Words to Write By Part 3


In this installment of “Words to Write By,” I’ll review who’s vs. whose, whet vs. wet, compliment vs. complement, and fazed vs. phased. This series is a quick reference to help explain the difference between commonly misused words. I’ve received suggestions from other writers and readers on words they’ve seen misused during the first two parts of this series, and you will see some of those appear with their names to acknowledge their contribution to the list.

Who’s vs. whose: I find this is an easy one to keep straight once you break down the use of each word. Who’s is a contraction of who is. Who’s going to clean up this mess? Whose indicates possession. Whose trombone is this?

Whet vs. wet: I think these two get confused, because there is a very specific expression that uses the word whet, but I don’t think everyone knows that there is a different way to spell wet in that instance. So let me start with whet. Whet means to stimulate appetite or to sharpen a weapon or tool. These appetizers should whet your appetite. The blacksmith whet the sword. By contrast, wet is to dampen something with liquid. Why is the floor all wet?

--- Your goal ---
According to the installment of "Words to Write By," what does the word "whose" indicate?

--- Given data ---

First-principles data

C2H4 adsorbed at the bare (-111) face of monoclinic HfO2, coverage 0.76 × 10¹⁴ cm⁻², molecular state / r²SCAN+rVV10 / closest bonding distance of adsorbate C to surface Hf 2.90 angstrom / largest change in carbon-carbon bond length on adsorption 0.009 angstrom / largest C-H bond length change, adsorbed minus free molecule 0.003 angstrom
First-principles data

compound & symmetry & system & theory & electronic density of states near the Fermi level (within about 0.2 eV) [states/eV per atom] & average Fermi velocity [10⁵ m/s] & near-EF spin polarization [%] & maximum spin magnetic moment on a single atom [μB] \\
\hline
rhombohedral CCoV₂ & R3m, No. 160 & on the lattice of V2IrC & DFT (LDA) & 0.946 & 2.102 & -4.20 & 0.588 \\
DFT-PBEsol predicts that the Fe-In compound FeIn₄ (Im-3m, #229) (parallel spins) has a volume per atom of 22.5 A^3/atom.
evGW@r2SCAN gives LaY₂Sc₃O₉ (lanthanum yttrium scandium oxide) (Cm, #8) a calculated lowest direct bandgap of 5.938 eV.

[DFT (r2SCAN)] hexagonal SrRh₃Pb₅ intermetallic [P6/mmm]: ΔE_f = -0.2 eV/atom
[DFT (r2SCAN)] orthorhombic Li₃O₂PS₂ [Pca2₁]: density = 2.20 g/cc, decomposition energy (negative if stable) = 16 meV per atom, cohesive energy (E_coh) = 4.28 eV/atom
[r²SCAN+rVV10] LiZnPS4 [I-4]: pressure dependence of the mean index of refraction d⟨n⟩/dP = 20.08 10⁻³ per GPa, maximum stress-optic coefficient = 41.8 per TPa, highest AO figure of merit for longitudinal acoustic waves = 20.31 10⁻¹⁵ s³/kg, largest Brillouin scattering figure of merit n⁷p²/ρv = 813.4 10⁻⁹ m² s/kg
[r²SCAN+U] cubic calcium copper cobalt oxide (CaCu₃Co₄O₁₂) [Im-3]: magnetic moment = 0.0 Bohr magnetons per atom
[r²SCAN+D4] trigonal zinc gallium selenide (ZnGa₅Se₆) [P-3m1]: effective mass of electrons = 0.17 m_e
[r²SCAN+rVV10] CdCrO4 [Pmn21]: ΔE_f = -1.7 eV/atom
[hybrid DFT (HSE06)] half-Heusler ScNiBi [F-43m]: calculated smallest valence-to-conduction band separation at the same k-point = 1.33 eV
[rev-vdW-DF2] Pb2NbMoSe4 [Pmm2]: V/N = 24 Å³ per atom
[hybrid DFT (HSE06)] LiAlI4 [Pmn21]: calculated band gap = 3.9 eV
[r²SCAN+rVV10] orthorhombic ClFSn [Pnma]: ΔE_f = -1.9 eV/atom
[r²SCAN+rVV10] orthorhombic GeSr₂ [Pnma]: effective mass of electrons = 0.29 m_e
[DFT-PBEsol] trigonal Al₄H₃Si₄Sr₄ [P3m1]: ΔE_f = -0.5 eV/atom
[r²SCAN+rVV10] cubic KNdBi₆ intermetallic [Fm-3m]: V/N = 31 Å³ per atom
[r²SCAN+rVV10] orthorhombic OSiYb₃ [Pnma]: V/N = 20 Å³ per atom [experiment: volume 21.21 Å³/atom (diffraction)]
[r²SCAN+rVV10] Ca3Sn4Te7 [R-3m], no spin: V/N = 32 Å³ per atom
[r²SCAN+rVV10] cubic lutetium magnesium nitride (Lu₃MgN) [Pm-3m]: magnetic moment = 0.0 Bohr magnetons per atom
Calculated properties

Q: What does DFT-PBEsol give for TlSe-type InTlTe2 (remark: doubtful)?
A: The lattice thermal conductivity perpendicular to the c axis at 300 K is 0.284 W/m-K.
Experimentally, it has a thermal conductivity of 0.5 W/(m K) (TlSe type).

Task: estimate the DFT-PBEsol result for rhombohedral In3Sc5N8 (R-3m) (remark: doubtful).
Answer: lattice thermal conductivity perpendicular to the c axis at 300 K 11.33 W/m-K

Computed values

Sc$_{2}$S$_{2}$Te (Immm); optB88-vdW (remark: doubtful: it includes the strain energy of another functional's geometry); formation energy -1.85 eV/atom
MgTiO$_{3}$ (magnesium titanate) (Cmc2$_{1}$); vdW-DF2; theoretical band gap 2.29 eV [experiment: MgTiO3 (geikielite, R-3): band gap = 3.7 eV]
ottemannite (tin sesquisulfide), ε_[010] = +1.5%, uniaxial; PBEsol0; lowest optical phonon at the zone centre (negative if imaginary) 31.35 cm⁻¹
HfO$_{2}$ (hafnium oxide) (P4$_{2}$/nmc), +1.8% shear deformation between [001] and [110]; MS-B86bl; theoretical smallest direct gap 5.070 eV [experiment: unstrained HfO2 (monoclinic, P21/c): smallest direct gap = 5.61 eV (powder, 300 K, diffuse reflectance)]
Pd2RhAl3 (P-3m1); HSE12; density of states within about 0.4 eV of the Fermi level 0.332 states/eV per atom
TiSi$_{2}$C$_{3}$ (I$\bar{4}$m2), ε_[001] = -0.75%, uniaxial; MACE-MPA-0+D3(BJ) (machine-learned potential); energy relative to the unstrained cell 0.245 meV/atom; uniaxial stress, positive in tension -0.956 GPa
intermetallic Zr$_{6}$Cr$_{3}$CuIr$_{2}$ (Cmmm); PBEsol; density of states within about 0.4 eV of the Fermi level 0.860 states/eV per atom; spin polarisation near the Fermi level -26.28 %; shear modulus (Hill average) 57.63 GPa; Young's modulus (Hill average) 154.3 GPa; largest spin moment on one atom 0.905 μB; Poisson's ratio (Hill average) 0.339
cadmium zinc sulfide (Cd$_{3}$ZnS$_{4}$) (Pmm2); HSE06; formation energy -0.82 eV/atom
Ta2InC (R3m); mBEEF; density of states within about 0.2 eV of the Fermi level 0.388 states/eV per atom; mean Fermi velocity 5.118 10⁵ m/s
MgY3N (Pmmm); optPBE-vdW; density of states within about 0.2 eV of the Fermi level 0.779 states/eV per atom
In4NP2Sb (P-4m2); HSE06; volume 24.6 Å³/atom
Hf3Fe2Ni (P4/mmm), +3% uniaxial strain along [100]; OFR2 (remark: doubtful); energy relative to the unstrained cell 9.820 meV/atom
HgO (mercuric oxide) (P3$_{2}$21); HSE06; theoretical band gap 2.61 eV [experiment: HgO (Pnma): band gap = 2.2 eV]
Ga$_{2}$AlBN$_{4}$ (R3m); PBEsol; formation energy -0.73 eV/atom
tin tantalum fluoride (SnTaF$_{6}$) (Fm$\bar{3}$m); PBEsol (remark: without LO-TO splitting); highest zone-center phonon 493 cm-1
intermetallic FeCu$_{2}$Ga$_{4}$ (I4/mmm); optB86b-vdW (remark: doubtful: it includes the strain energy of another functional's geometry); formation energy -0.09 eV/atom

DFT results

| Formula | System | Method | Remark | Lattice thermal conductivity at 300 K for a defect concentration of 1 × 10¹⁷ cm⁻³ [W/m·K] | Phononic thermal conductivity at 300 K with 1 × 10¹⁸ defects per cubic centimeter [W/m·K] | Lattice heat conductivity for 1 × 10¹⁹ defects per cubic centimeter at 300 K [W/m·K] | Lattice thermal conductivity κ_L (300 K, 1e20 defects/cm³) [W/m·K] | κ_L at 300 K with 1 × 10²¹ defects/cm³ [W/m·K] |
|---|---|---|---|---|---|---|---|---|
| 4H-silicon carbide | O_{C}, 4H polytype, hexagonal (h) C site, charge +2, no free-carrier scattering, averaged over directions | PBEsol (partly with r2SCAN force constants) + T-matrix and Boltzmann transport | the same calculation in r2SCAN missed its lab check on dopants that give free carriers; the defect's scattering is probably a little low | 425 | 419 | 377 | 244 | 113 |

Calculated properties

| crystal | space group | case | functional | remark | result | experiment |
|---|---|---|---|---|---|---|
| MgZnO2 | No. 166 | strained +5.4% in shear between [0001] and [11-20] | RS-DDH | - | calculated band gap 5.11 eV | MgZnO2 (alloy, P63mc): band gap = 4.5 eV (film) |
| Cu2ZnGeTe4 | I-42m | -0.75% uniaxial strain along [100] | HISS | - | calculated band gap 0.78 eV | - |
| Cd5OS4 | I-4m2 | - | SevenNet-l3i5 (machine-learned potential) | without LO-TO splitting | highest zone-center phonon 328 cm-1 | - |
| BaCu2HfS4 | I222 | -2.4% uniaxial strain along [100] | HSE06 | - | calculated smallest direct gap 2.650 eV | - |
| HgZn3S3Te | No. 160 | - | HSE06 | - | calculated band gap 0.00 eV | - |
| Ba2AuTlO4 | P4/mmm | on the lattice of Ba2AuInO4 | PBEsol | - | reflectance at 589 nm 19.09 %; refractive index at 589 nm 2.547; extinction coefficient at 589 nm 0.100; refractive index at 193 nm 1.863; extinction coefficient at 193 nm 1.090 | - |
| WFe3Si2 | No. 123 | - | r²SCAN | - | density of states within about 0.2 eV of the Fermi level 0.413 states/eV per atom | - |
| CaPtPb2O6 | No. 65 | - | PET-OMat-S (machine-learned potential) | without LO-TO splitting | highest zone-center phonon 576 cm-1 | - |
| LiTaTe2 | No. 194 | - | HSE06 | - | formation energy -0.69 eV/atom | - |
| ZrCu2Si2 | No. 139 | - | LAK | doubtful: it includes the strain energy of another functional's geometry | formation energy -0.43 eV/atom | - |
| SrCa2N2 | No. 164 | - | PBEsol | - | hole mass (harmonic mean over directions) 1.429 m_e; shear modulus (Hill average) 30.39 GPa; Young's modulus (Hill average) 79.51 GPa; elastic constant C11 127.1 GPa; elastic constant C12 53.70 GPa | - |
| Co2NiGe2 | No. 160 | +1.6% strain along the [11-20] axis, no transverse cell relaxation | PBEsol | - | density of states within about 0.2 eV of the Fermi level 0.519 states/eV per atom; energy relative to the unstrained cell 3.175 meV/atom; uniaxial stress, positive in tension 5.239 GPa | - |
| Ba4SiGeO8 | Pmn21 | at 4 GPa | HSE06 | without LO-TO splitting | highest zone-center phonon 939 cm-1 | - |
| Na2InGaH4 | No. 38 | [001] axis strained uniaxially by +1.6% | r²SCAN | - | calculated band gap 1.14 eV | - |
| HfIrCu | Cmcm | - | r²SCAN | - | lowest optical phonon at the zone centre (negative if imaginary) 86.44 cm⁻¹ | - |
| Mg2Cd2Zn2Se3S3 | P1 | - | r²SCAN | - | static dielectric constant 8.3 | - |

--- Answer box ---
Possession.